JUNEAU, AK – The U.S. Forest Service released a Final Environmental Impact Statement (EIS) and Draft Record of Decision (ROD) for its proposed Prince of Wales timber sale project, advancing plans for a record-breaking old-growth and young-growth logging project on Prince of Wales Island and the smaller neighboring islands in Southeast Alaska. The logging will take place in a project area that spans roughly 1.8 million acres in Southeast Alaska.
The Prince of Wales timber sale project dwarfs any other project nationwide in more than 30 years. The Tongass National Forest is the nation’s largest national forest and one of most iconic temperate rainforests anywhere in the world, but has suffered as a result of decades of unsustainable clear-cutting of old-growth trees.

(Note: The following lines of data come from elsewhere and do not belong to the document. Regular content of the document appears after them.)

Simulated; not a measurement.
{"formula": "Zr2FeCo", "space_group": "P4/mmm", "property": "magnetocrystalline anisotropy and orbital moments", "method": {"name": "r²SCAN with spin–orbit coupling, by second variation with a local stand-in for r²SCAN's exchange–correlation kernel in the spins' response", "program": "dft", "known_error": "On 20 ferromagnetic metals in our tests, given their measured structures and orders, it had the measured easy direction for 15 and the anisotropy constant within a factor of two for 10, but another order can reverse its sign."}, "notes": ["Orbital moments are means over a site's atoms, within atomic spheres, in second variation, and positive where parallel to the atom's spin.", "The finest k-mesh has 4,096 points, with 49 empty bands and a smearing of 0.1 eV.", "The anisotropy is for 0 K, and includes the dipolar energy. We haven't tested the orbital moments against measurements.", "The remaining notes are on the crystal's structure and ground state.", "r²SCAN puts the magnetic metals Cr, Fe and Co too low in energy beside many of their compounds, so one that has been made can seem unstable, most of all where that element is among its competing phases.", "r²SCAN can give a metal moments that are too large, or that the real one lacks, and can choose the wrong order."], "caution": "Some of these results are doubtful; see the notes after them.", "values": {"anisotropy_constant_MJ_per_m3": -0.066, "anisotropy_energy_meV_per_magnetic_atom": -0.014, "easy_plane_at_right_angles_to": "c", "direction_is_clear_of_the_k_point_error": false, "spin_magnetisation_T": 0.23, "orbital_moments_μB": {"spins along c": {"Zr": -0.012, "Fe": 0.025, "Co": 0.049}, "spins along a": {"Zr": -0.012, "Fe": 0.025, "Co": 0.05}}}, "structure": {"cell": {"a": 3.201, "c": 6.404}, "sites": [["Zr", "2g", 0, 0, 0.2469], ["Fe", "1c", 0.5, 0.5, 0], ["Co", "1d", 0.5, 0.5, 0.5]], "relaxed_in": "r²SCAN", "starting_structure": "a guess, made by putting other elements into a known structure and scaling its cell"}, "ground_state": {"method": "r²SCAN", "program": "dft", "energy_above_hull_meV_per_atom": 53, "magnetic_order": "ferromagnetic"}, "notes_on_the_results": {"notes": ["Spin–orbit coupling is added to the collinear state by second variation. In r²SCAN the spin moments within atomic spheres are Zr −0.39, Fe 1.53, Co 1.39 μB. The magnetic atoms are taken to be those of Fe and Co.", "The spins come out lying in the plane at right angles to c. Along c they cost 0.0136 meV per magnetic atom more, so K = −0.066 MJ/m³, to within about 0.041 from the k-points and their smearing. K is too near its error, so which direction is easier isn't settled.", "In meV per magnetic atom, the energy along a less that along c is made of −0.0135 from spin–orbit coupling in second variation and −0.0001 from the dipolar fields of every atom's moment (without a sample's shape). Half the change in each element's spin–orbit energy is Zr +0.0011, Fe −0.0180, Co +0.0033. That splits what two elements cause together equally between them, and would add up to the first part if second order were exact.", "The anisotropy field 2|K|/M would be 0.73 T, but no field, magnetic hardness or energy product is given as a value, since K's sign isn't settled.", "The DFT code's own check of how the spins respond is poor here, so second variation may be far off a self-consistent result."]}, "run_times": {"this_property": ["r²SCAN single point with force-theorem magnetic anisotropy, 2 runs (4 atoms, 512 k-points, spin-polarised): 51 s and 2.5 min (4,096-point k-mesh for the non-self-consistent bands) on 4 vCPUs (Intel Xeon).", "pymatgen, Ewald sums of magnetic dipoles: 1 s on 4 vCPUs (AMD EPYC).", "Together these used 13 vCPU-minutes."]}}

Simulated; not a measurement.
{"formula": "Ni6Ge2Si", "space_group": "P-62m", "property": "orbital make-up of the electronic states", "method": {"name": "r²SCAN, with Löwdin's projections of the states", "program": "our DFT code", "known_error": "In our tests on 61 crystals, our DFT code and VASP agreed within 0.05 eV on a centre and 1 point on a share nine times in ten, but another choice of orbitals often changes a share by 10 to 60% of itself, and typically moves a centre by 0.1 eV, or by 0.3 for an early metal's d and 0.7 for a metal's p."}, "notes": ["Our DFT code projects the states on free atoms' orbitals, made orthogonal by Löwdin's method, and our own script averages over energy, so counts and shares are approximate.", "A shell's centre is the mean energy of the middle 80% of its filled states, over all its element's atoms, and its marks are the means around their 10% and 90% points. Its count includes its share of the bonds, so a formally empty shell has one too.", "Energies are from the Fermi level, and states are counted down to −12 eV, or −17 for Ge 4s, Ge 4p and Si 3p. A shell may have gaps between its marks, so its centre is a mean and needn't be a level. Weight in a distant band can pull a mark far out, and the centre too.", "Densities of states are of both spins, and are converged to about 5%, except beside narrow peaks and in dips. Those at the Fermi level are averaged over about 0.1 eV, so beside a steep edge they take in its tail.", "The rest of the states lies in shells that aren't named, such as most elements' outer s, or in no orbital, as between the atoms. Most metals' empty p shells aren't projected on, so their neighbours' counts and shares take in part of that weight."], "values": {"filled_shells": {"Ni 3d": {"electrons_per_atom": 8.9, "centre_eV": -2.06, "lower_mark_eV": -4.0, "upper_mark_eV": -0.8}, "Ge 4s": {"electrons_per_atom": 1.5, "centre_eV": -9.74, "lower_mark_eV": -11.6, "upper_mark_eV": -5.1}, "Ge 4p": {"electrons_per_atom": 3.1, "centre_eV": -4.39, "lower_mark_eV": -7.2, "upper_mark_eV": -1.6}, "Si 3p": {"electrons_per_atom": 3.1, "centre_eV": -4.85, "lower_mark_eV": -7.2, "upper_mark_eV": -2.0}}, "states_at_the_fermi_level_per_eV_per_atom": 0.26, "mean_states_per_eV_per_atom_in_ranges_from_the_fermi_level": {"−1.5 to 0 eV": 1.74, "−0.3 to 0 eV": 0.36, "0 to 0.3 eV": 0.2, "0 to 1.5 eV": 0.27}, "shares_at_the_fermi_level_percent": {"Ni 3d": 65, "Ge 4p": 16, "Si 3p": 7, "Ge 4s": 3, "the rest": 9}, "states_at_the_fermi_level_per_eV_per_atom_of_its_element": {"Ni 3d": 0.25, "Ge 4s": 0.039, "Ge 4p": 0.19, "Si 3p": 0.17}}, "structure": {"cell": {"a": 6.167, "c": 3.154}, "sites": [["Ni", "3f", 0.2587, 0, 0], ["Ni", "3g", 0.6155, 0, 0.5], ["Ge", "2c", "1/3", "2/3", 0], ["Si", "1b", 0, 0, 0.5]], "relaxed_in": "r²SCAN", "starting_structure": "a calculated one from the Open Quantum Materials Database"}, "ground_state": {"method": "r²SCAN", "program": "our DFT code", "energy_above_hull_meV_per_atom": 0, "magnetic_order": "none"}, "notes_on_the_results": {"notes": ["Within 1.5 eV of the Fermi level the density of states, per eV and atom and averaged over about 0.1 eV, is highest (4.32) at −1.25 eV. It stays above half of that from −1.53 to −1.07 eV, which reaches beyond those 1.5 eV. Within 1.5 eV of the Fermi level it is lowest (0.13) at +0.35 eV."]}, "run_times": {"this_property": ["Our DFT code, r²SCAN single point with density of states (9 atoms, 539 k-points, 3,024-point k-mesh for the density of states): 72 s on 4 vCPUs (AMD EPYC)."]}}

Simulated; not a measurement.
{"formula": "Sr2ZnS3", "space_group": "Pnma", "property": "band gap", "method": {"name": "HSE06, without phonons or spin–orbit coupling, but for the values that name the coupling", "program": "dft", "known_error": "In our tests on 150 semiconductors to which it gave 1 to 4 eV, HSE06 missed the measured gap by 0.3 eV on average, and was up to about 1 eV too narrow in ionic ones."}, "values": {"band_gap_eV": 3.37, "gap_type": "direct", "valence_top_at": "Γ", "conduction_bottom_at": "Γ", "least_direct_gap_eV": 3.37, "band_gap_with_spin_orbit_eV": 3.35}, "structure": {"cell": {"a": 8.481, "b": 4.072, "c": 16.438}, "sites": [["Sr", "4c", 0.0804, 0.25, 0.2149], ["Sr", "4c", 0.2424, 0.25, 0.9579], ["Zn", "4c", 0.128, 0.25, 0.6338], ["S", "4c", 0.0061, 0.25, 0.4006], ["S", "4c", 0.1812, 0.25, 0.7737], ["S", "4c", 0.3737, 0.25, 0.5719]], "relaxed_in": "r²SCAN", "starting_structure": "a calculated one from the Materials Project"}, "ground_state": {"method": "r²SCAN", "program": "dft", "energy_above_hull_meV_per_atom": 36, "band_gap_eV": 2.8, "magnetic_order": "none"}, "notes_on_the_results": {"notes": ["The gap with spin–orbit coupling is HSE06's, less the 0.02 eV that the coupling takes from the gap in r²SCAN on this structure."]}, "run_times": {"this_property": ["HSE06 single point (24 atoms, 24 k-points): 21 s on 32 vCPUs (AMD EPYC).", "r²SCAN+SOC single point with band energies (24 atoms, 16 k-points, with a search for the band edges over many further k-points): 24 s on 16 vCPUs (AMD EPYC).", "Together these used 18 vCPU-minutes.", "Of these, the runs added for a study of the band edges with spin–orbit coupling (methods run: r²SCAN+SOC) used 6.4 vCPU-minutes.", "A calculation may also rest on runs that weren't added for it."]}}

The following statement is from Holly Harris, staff attorney in Earthjustice’s Alaska Regional Office:
“The U.S. Forest Service is rushing ahead with a plan to carry out the largest logging project proposed anywhere in the United States in three decades without telling the public where and when it plans to log. The rainforest of the Tongass is unmatched in terms biodiversity, critical for climate change mitigation, and the single most important driver for the substantial economies based on fishing, tourism, and recreation in Southeast Alaska. Yet the Forest Service is ready to allow logging of vast swaths of this cherished ancient forest by the timber industry.
“This destructive logging depends on U.S. taxpayers who subsidize the Tongass logging program to the tune of more than $20 million every year, despite the fact the logging industry contributes less than 1 percent of the region’s jobs and employment earnings. The Tongass belongs to the people – not the timber companies – and Earthjustice will use the full power of the law to defend the Tongass against this reckless attack.”